Seow Like Meow

Wednesday, September 15, 2010

Beef Spaghetti ala Alison M

Recipe by: SH (by observing Alison M cook years ago)

Prep Time: 15 min
Cook Time: 40 min
Serving Size: 4

Tools: Large pot, large pan

Ingredients:
A:
1 lbs ground beef
2" piece ginger (crushed) 
4 cloves garlic (finely chopped)
1 onion (coarsely chopped)
8 tomatoes (cut into 8 pieces each)
1 small packet portobello mushroom
2 cups ketchup
2 tbs sambal oelek
1 tbs fish sauce
1 tsp salt

B:
1 lbs packet thin spaghetti
1/2 tbs salt

C:
8 tbs grated/powdered parmesan cheese

Steps:

Sauce:
  1. Heat 4 tbs oil in large pan.
  2. Fry garlic, onion, and ginger for 3 min.
  3. Add ground beef and stir fry for another 3 min.
  4. On medium heat, add tomatoes and cook till they break down to sauce like.
  5. Add portobello mushrooms and stir mixture for 1 min.
  6. Add ketchup, sambal oelek, fish sauce, and salt.
  7. Bring to boil and remove from stove.
Spaghetti:
  1. Fill 3/4 of a large pot with water, add salt, and bring to boil.
  2. Cook thin spaghetti per packet instructions.
  3. Strain.
  4. Serve on plates with sauce over spaghetti.
  5. Top with parmesan cheese.

Kiam Chai Buey (Pickled Sour Green Mustard Stew)

Recipe by: SH 

Prep Time: 20 min
Cook Time: 2 hrs
Serving Size: 8 

Tools: Large pot 

Ingredients:
3 bunch pickled sour green mustard
1/2 lbs carrots
1 can baby corn
1 can water chestnut
1 onion
1 lbs boneless pork ribs
1 tbs black pepper 

Steps:
  1. Cut sour green mustard into 2" pieces and soak in water for 15 min.
  2. Peel and cut carrots into 2" pieces.
  3. Cut baby corn in half.
  4. Slice water chestnuts thickly.
  5. Peel and cut onion into 16 pieces.
  6. Add all ingredients into large pot.
  7. Add enough water to cover all ingredients.
  8. Add black pepper.
  9. Bring to boil.
  10. Cook at medium heat for 2 hrs. 
  11. Serve with white rice.

Scallop Porridge

Recipe by: SH

Prep Time: 30 min
Cook Time: 40 min
Serving Size: 4

Tools: Medium pot

Ingredients:
A: Porridge
1.5 cups jasmine rice
1/2 cup small dried scallops
8 small shitake mushrooms (blanched for 3 min, chopped)
10 cups water

B: Condiments
2 stalks green onion
4" ginger
2 tbs preserved cabbage

C: Seasoning
Marmite
White pepper
Light soy sauce

Steps:

Porridge:
  1. Blanch dried scallops in hot water for 3 min and strain.
  2. Blanch shitake mushrooms in hot water for 3 min and strain.
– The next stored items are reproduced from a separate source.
- acetic acid adsorbed on a disordered RuO2 layer on Ru(0001), with 3.8 OH per nm² (a model of ruthenium's native oxide)

They can include metastable forms and reference structures, such as a clean host or a free molecule. Learned potentials proposed many of the starting structures, and made any amorphous part.

A slab (C2H10O37Ru91, net moment 4 μB), relaxed in r2SCAN+rVV10 with the first 25 atoms held:
140
Lattice="13.485 0 0 -6.7425 11.6784 0 0 0 27.5" pbc="T T F"
Ru 1.348 0.779 6
Ru 4.045 0.779 6
Ru 6.742 0.779 6
Ru 9.44 0.779 6
Ru 12.136 0.779 6
Ru 0 3.114 6
Ru 2.697 3.114 6
Ru 5.394 3.114 6
Ru 8.091 3.114 6
Ru 10.788 3.114 6
Ru -1.348 5.45 6
Ru 1.348 5.45 6
Ru 4.045 5.45 6
Ru 6.742 5.45 6
Ru 9.44 5.45 6
Ru -2.697 7.786 6
Ru 0 7.786 6
Ru 2.697 7.786 6
Ru 5.394 7.786 6
Ru 8.091 7.786 6
Ru -4.045 10.121 6
Ru -1.348 10.121 6
Ru 1.348 10.121 6
Ru 4.045 10.121 6
Ru 6.742 10.121 6
Ru 5.389 1.562 8.028
Ru 1.343 3.898 8.03
Ru 9.421 3.87 8.026
Ru -2.676 6.225 8.02
Ru -0.021 6.242 8.036
Ru 2.724 6.237 8.048
Ru 8.084 6.244 8.028
Ru -4.043 8.547 8.042
Ru -1.35 8.568 8.047
Ru 1.351 8.567 8.037
Ru 6.746 8.555 8.016
Ru -5.372 10.918 8.033
Ru -2.706 10.891 8.038
Ru 0.012 1.538 8.069
Ru 10.774 1.539 8.077
Ru 2.67 1.565 8.073
Ru 8.1 1.553 8.087
Ru -1.359 3.893 8.059
Ru 4.044 3.897 8.055
Ru 6.751 3.866 8.053
Ru 5.395 6.223 8.056
Ru 4.072 8.594 8.07
Ru -0.004 10.896 8.062
Ru 2.712 10.885 8.099
Ru 5.389 10.914 8.064
Ru 9.436 5.422 10.011
Ru 1.34 5.525 10.026
Ru 6.822 10.245 10.043
Ru 6.675 0.751 10.114
Ru 4.042 0.872 10.111
Ru 5.391 3.085 10.118
Ru 10.743 3.089 10.063
Ru -0.027 3.187 10.077
Ru 2.615 3.172 10.142
Ru 6.763 5.411 10.071
Ru 4.086 5.466 10.146
Ru -2.698 7.727 10.088
Ru -0.023 7.796 10.112
Ru 2.769 7.792 10.099
Ru 8.158 7.779 10.126
Ru 1.245 10.025 10.146
Ru -3.985 10.057 10.106
Ru -1.306 10.125 10.15
Ru 1.31 0.83 10.237
Ru 12.171 0.814 10.159
Ru 9.431 0.855 10.238
Ru 8.111 3.026 10.202
Ru -1.31 5.438 10.177
Ru 5.416 7.705 10.153
Ru 4.247 10.069 10.279
O 2.596 10.749 11.393
O -0.624 4.228 11.79
O -2.757 9.828 11.834
O 9.496 5.081 11.907
O 6.525 0.541 12.033
O 4.018 1.321 11.991
O 8.97 2.111 11.964
O 6.718 5.144 12.03
O 1.152 6.062 11.987
O 2.273 3.451 12.102
O 5.593 7.498 12.094
O 2.95 7.927 12.081
O 11.975 1.178 12.175
O 8.425 7.651 12.158
Ru 6.815 8.97 12.236
O 5.097 10.034 12.22
O 1.344 1.046 12.26
Ru 6.571 11.405 12.341
Ru -3.883 11.51 12.345
Ru 4.153 3.258 12.372
O 4.095 5.297 12.359
Ru 7.029 2.32 12.685
Ru -2.181 5.462 12.717
Ru -0.318 7.463 12.675
Ru -3.029 7.976 12.652
Ru 1.663 9.342 12.663
Ru -0.835 10.388 12.766
O -5.375 10.269 12.884
Ru 8.153 5.831 13.134
Ru 0.85 4.522 13.153
Ru 2.609 6.418 13.255
Ru 5.7 6.084 13.405
O 10.99 3.704 13.483
O 5.404 2.688 13.625
O -1.467 8.66 13.61
O 7.973 3.908 13.664
O -0.561 5.805 13.786
O -3.461 6.443 13.815
O 1.248 7.815 13.826
O 0.741 10.538 13.778
Ru 12.072 2.055 13.855
O -2.434 11.244 13.86
Ru 9.441 2.725 14.049
H 4.585 0.46 14.119
O 0.126 2.99 14.073
O 13.016 0.285 14.349
H 7.94 0.575 14.288
O 7.818 1.544 14.392
O 7.179 6.861 14.392
O 4.199 6.991 14.446
O 2.269 4.867 14.599
H 5.522 3.86 14.705
H 5.604 11.427 14.797
O 10.726 1.45 14.884
O 5.651 4.781 15.04
H 4.144 6.548 15.305
H 1.829 5.168 15.406
H 6.531 4.74 15.524
O 9.698 3.504 15.856
O 7.777 4.555 16.453
C 8.966 4.291 16.591
H -3.177 5.757 17.308
C 9.766 4.901 17.715
H 10.496 4.195 18.104
H 9.096 5.247 18.498

A slab (H6O35Ru91, net moment 3.2 μB), relaxed in r2SCAN+rVV10 with the first 25 atoms held:
132
Lattice="13.485 0 0 -6.7425 11.6784 0 0 0 27.5" pbc="T T F"
Ru 1.348 0.779 6
Ru 4.045 0.779 6
Ru 6.742 0.779 6
Ru 9.44 0.779 6
Ru 12.136 0.779 6
Ru 0 3.114 6
Ru 2.697 3.114 6
Ru 5.394 3.114 6
Ru 8.091 3.114 6
Ru 10.788 3.114 6
Ru -1.348 5.45 6
Ru 1.348 5.45 6
Ru 4.045 5.45 6
Ru 6.742 5.45 6
Ru 9.44 5.45 6
Ru -2.697 7.786 6
Ru 0 7.786 6
Ru 2.697 7.786 6
Ru 5.394 7.786 6
Ru 8.091 7.786 6
Ru -4.045 10.121 6
Ru -1.348 10.121 6
Ru 1.348 10.121 6
Ru 4.045 10.121 6
Ru 6.742 10.121 6
Ru 5.386 1.561 8.03
Ru 1.338 3.899 8.026
Ru 4.034 3.901 8.04
Ru 9.433 3.879 8.014
Ru -2.68 6.225 8.022
Ru -0.018 6.245 8.034
Ru -4.043 8.545 8.041
Ru 1.354 8.567 8.037
Ru 6.743 8.558 8.016
Ru -5.371 10.917 8.036
Ru -2.7 10.889 8.038
Ru 0.006 1.536 8.07
Ru 8.098 1.548 8.067
Ru 10.782 1.544 8.074
Ru 2.665 1.565 8.074
Ru -1.36 3.895 8.058
Ru 6.745 3.881 8.061
Ru 2.73 6.236 8.053
Ru 5.41 6.207 8.073
Ru 8.074 6.238 8.054
Ru -1.346 8.57 8.051
Ru 4.072 8.59 8.065
Ru 0 10.893 8.06
Ru 2.714 10.888 8.102
Ru 5.394 10.913 8.067
Ru 9.438 5.42 10.033
Ru 1.345 5.528 10.029
Ru 6.683 0.755 10.113
Ru 4.034 0.872 10.1
Ru 5.386 3.089 10.106
Ru 8.096 3.059 10.116
Ru 10.742 3.093 10.059
Ru -0.032 3.19 10.076
Ru 2.601 3.17 10.137
Ru 6.774 5.359 10.147
Ru -2.688 7.738 10.088
Ru 5.43 7.696 10.14
Ru -0.016 7.798 10.114
Ru 2.776 7.793 10.1
Ru 8.166 7.783 10.126
Ru 1.252 10.028 10.149
Ru -3.988 10.064 10.102
Ru 6.829 10.25 10.06
Ru 1.307 0.833 10.23
Ru 12.165 0.81 10.186
Ru 9.432 0.851 10.202
Ru -1.301 5.439 10.166
Ru 4.102 5.454 10.159
Ru -1.299 10.128 10.157
Ru 4.259 10.05 10.281
O 2.613 10.77 11.384
O -0.581 4.28 11.769
O -2.714 9.893 11.819
O 6.573 0.574 12.038
O 3.989 1.314 11.975
O 8.869 2.186 11.952
O 9.501 5.129 11.951
O 1.191 6.102 11.996
O 5.699 7.392 12.04
O 2.242 3.478 12.106
O 8.462 7.663 12.121
O 2.993 7.967 12.072
O 11.895 1.097 12.207
Ru 6.826 8.926 12.247
O 5.087 9.96 12.226
O 1.299 1.025 12.263
Ru 4.114 3.276 12.343
O 6.883 4.802 12.284
Ru -3.912 11.509 12.341
O 4.159 5.293 12.399
Ru 6.529 11.356 12.37
Ru 6.849 2.472 12.46
Ru -2.992 8.048 12.631
Ru -2.151 5.516 12.708
Ru -0.271 7.508 12.68
Ru 1.699 9.381 12.673
Ru -0.8 10.444 12.787
O -5.393 10.261 12.918
Ru 0.866 4.565 13.151
O 10.988 3.683 13.276
Ru 8.248 5.877 13.251
Ru 2.667 6.456 13.251
Ru 5.79 5.991 13.482
O 5.33 2.748 13.562
O -1.431 8.712 13.595
Ru 12.063 2.109 13.806
Ru 9.312 2.799 13.769
O -0.541 5.842 13.783
O -3.39 6.55 13.817
O 1.305 7.838 13.823
O 0.769 10.569 13.797
O -2.443 11.269 13.862
O 0.123 3.031 14.043
H 4.553 0.488 14.132
H 7.744 0.782 14.135
O 7.648 1.753 14.234
O 8.434 4.304 14.333
O 7.136 7.065 14.309
O 12.905 0.307 14.371
O 4.281 6.996 14.413
O 2.275 4.922 14.603
H 0.254 0.448 14.84
O 10.558 1.955 14.881
H 6.383 4.175 15.013
O 5.67 4.833 14.986
H 4.227 6.627 15.307
H 1.845 5.249 15.405

A slab (C2H10O37Ru91, net moment 3.8 μB), relaxed in r2SCAN+rVV10 with the first 25 atoms held:
140
Lattice="13.485 0 0 -6.7425 11.6784 0 0 0 27.5" pbc="T T F"
Ru 1.348 0.779 6
Ru 4.045 0.779 6
Ru 6.742 0.779 6
Ru 9.44 0.779 6
Ru 12.136 0.779 6
Ru 0 3.114 6
Ru 2.697 3.114 6
Ru 5.394 3.114 6
Ru 8.091 3.114 6
Ru 10.788 3.114 6
Ru -1.348 5.45 6
Ru 1.348 5.45 6
Ru 4.045 5.45 6
Ru 6.742 5.45 6
Ru 9.44 5.45 6
Ru -2.697 7.786 6
Ru 0 7.786 6
Ru 2.697 7.786 6
Ru 5.394 7.786 6
Ru 8.091 7.786 6
Ru -4.045 10.121 6
Ru -1.348 10.121 6
Ru 1.348 10.121 6
Ru 4.045 10.121 6
Ru 6.742 10.121 6
Ru 5.383 1.561 8.031
Ru 1.338 3.898 8.027
Ru 4.035 3.903 8.04
Ru 9.432 3.88 8.011
Ru -2.68 6.225 8.021
Ru -0.018 6.241 8.033
Ru -4.042 8.546 8.037
Ru -1.347 8.567 8.046
Ru 1.354 8.57 8.042
Ru 6.743 8.561 8.015
Ru -5.382 10.915 8.042
Ru -2.703 10.892 8.035
Ru 0.008 1.539 8.07
Ru 8.099 1.547 8.063
Ru 10.781 1.544 8.075
Ru 2.667 1.563 8.071
Ru -1.36 3.897 8.057
Ru 6.743 3.883 8.061
Ru 2.729 6.236 8.053
Ru 5.409 6.211 8.075
Ru 8.073 6.237 8.051
Ru 4.072 8.59 8.064
Ru 0.003 10.891 8.063
Ru 2.712 10.888 8.115
Ru 5.395 10.914 8.066
Ru 9.441 5.422 10.033
Ru 1.345 5.527 10.029
Ru 6.685 0.755 10.108
Ru 4.032 0.873 10.111
Ru 5.391 3.09 10.105
Ru 8.088 3.058 10.11
Ru 10.739 3.095 10.058
Ru -0.034 3.189 10.075
Ru 2.603 3.164 10.136
Ru 6.774 5.365 10.146
Ru -2.688 7.741 10.084
Ru 5.435 7.711 10.135
Ru -0.012 7.797 10.111
Ru 2.777 7.791 10.101
Ru 8.168 7.785 10.116
Ru -4 10.075 10.097
Ru -1.31 10.123 10.147
Ru 6.814 10.226 10.07
Ru 1.31 0.82 10.227
Ru 12.167 0.818 10.176
Ru 9.429 0.859 10.201
Ru -1.302 5.439 10.173
Ru 4.103 5.462 10.162
Ru 1.236 10.019 10.179
Ru 4.214 10.066 10.244
O 2.61 10.794 11.37
O -0.587 4.289 11.773
O -2.702 9.882 11.817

Remove stems. Chop mushrooms.
  3. Wash rice. Add rice and water into pot. Bring to boil.
  4. Add mushrooms and scallops.
  5. Cook for 30 min. Stir every 3 min.
Condiments:
  1. Prepare condiments. 
  2. Wash green onions and sliced finely into rings.
  3. Peel and wash ginger. Julienne finely.  Fry to crisp in oil, drain.
Assembly bowls of porridge:
  1. In serving bowls, add porridge.
  2. Flavor to taste with Marmite or light soy sauce and white pepper.
  3. Add condiments on top.

Goji Berry Chicken Noodle Soup

Recipe by: SH

Prep Time: 15 min
Cook Time: 7-9 hrs
Serving Size: 4

Tools: 4-quart slow cooker, pot

Ingredients:
A:
8 chicken drumsticks
8 shitake mushrooms
1/4 cup goji berries
1/2 lbs carrots (large chunk)
3 chicken bouillon
1/4 cup light soy sauce
1/4 cup dark soy sauce
1 tsp black pepper

B:
1 packet of rice noodles

Steps:

Soup:
  1. Clean drumsticks, mushrooms, and carrots.
  2. Add ingredients A into slow cooker.
  3. Add water to cover all ingredients. Suggestion: 1" from the rim of slow cooker.
  4. Cook on LOW for 6-8 hrs.
Noodles:
  1. Fill up 3/4 of a large pot with water.
  2. Bring it to boil.
  3. Add noodles to cook per packet instructions.
  4. Strain noodles into cold water. Leave for 30 sec.
  5. Strain.
Assembly bowls of noodle soup:
  1. In serving bowls, add noodles.
  2. Add shitake mushrooms and drumsticks on top.
  3. Pour in piping hot soup with goji berries.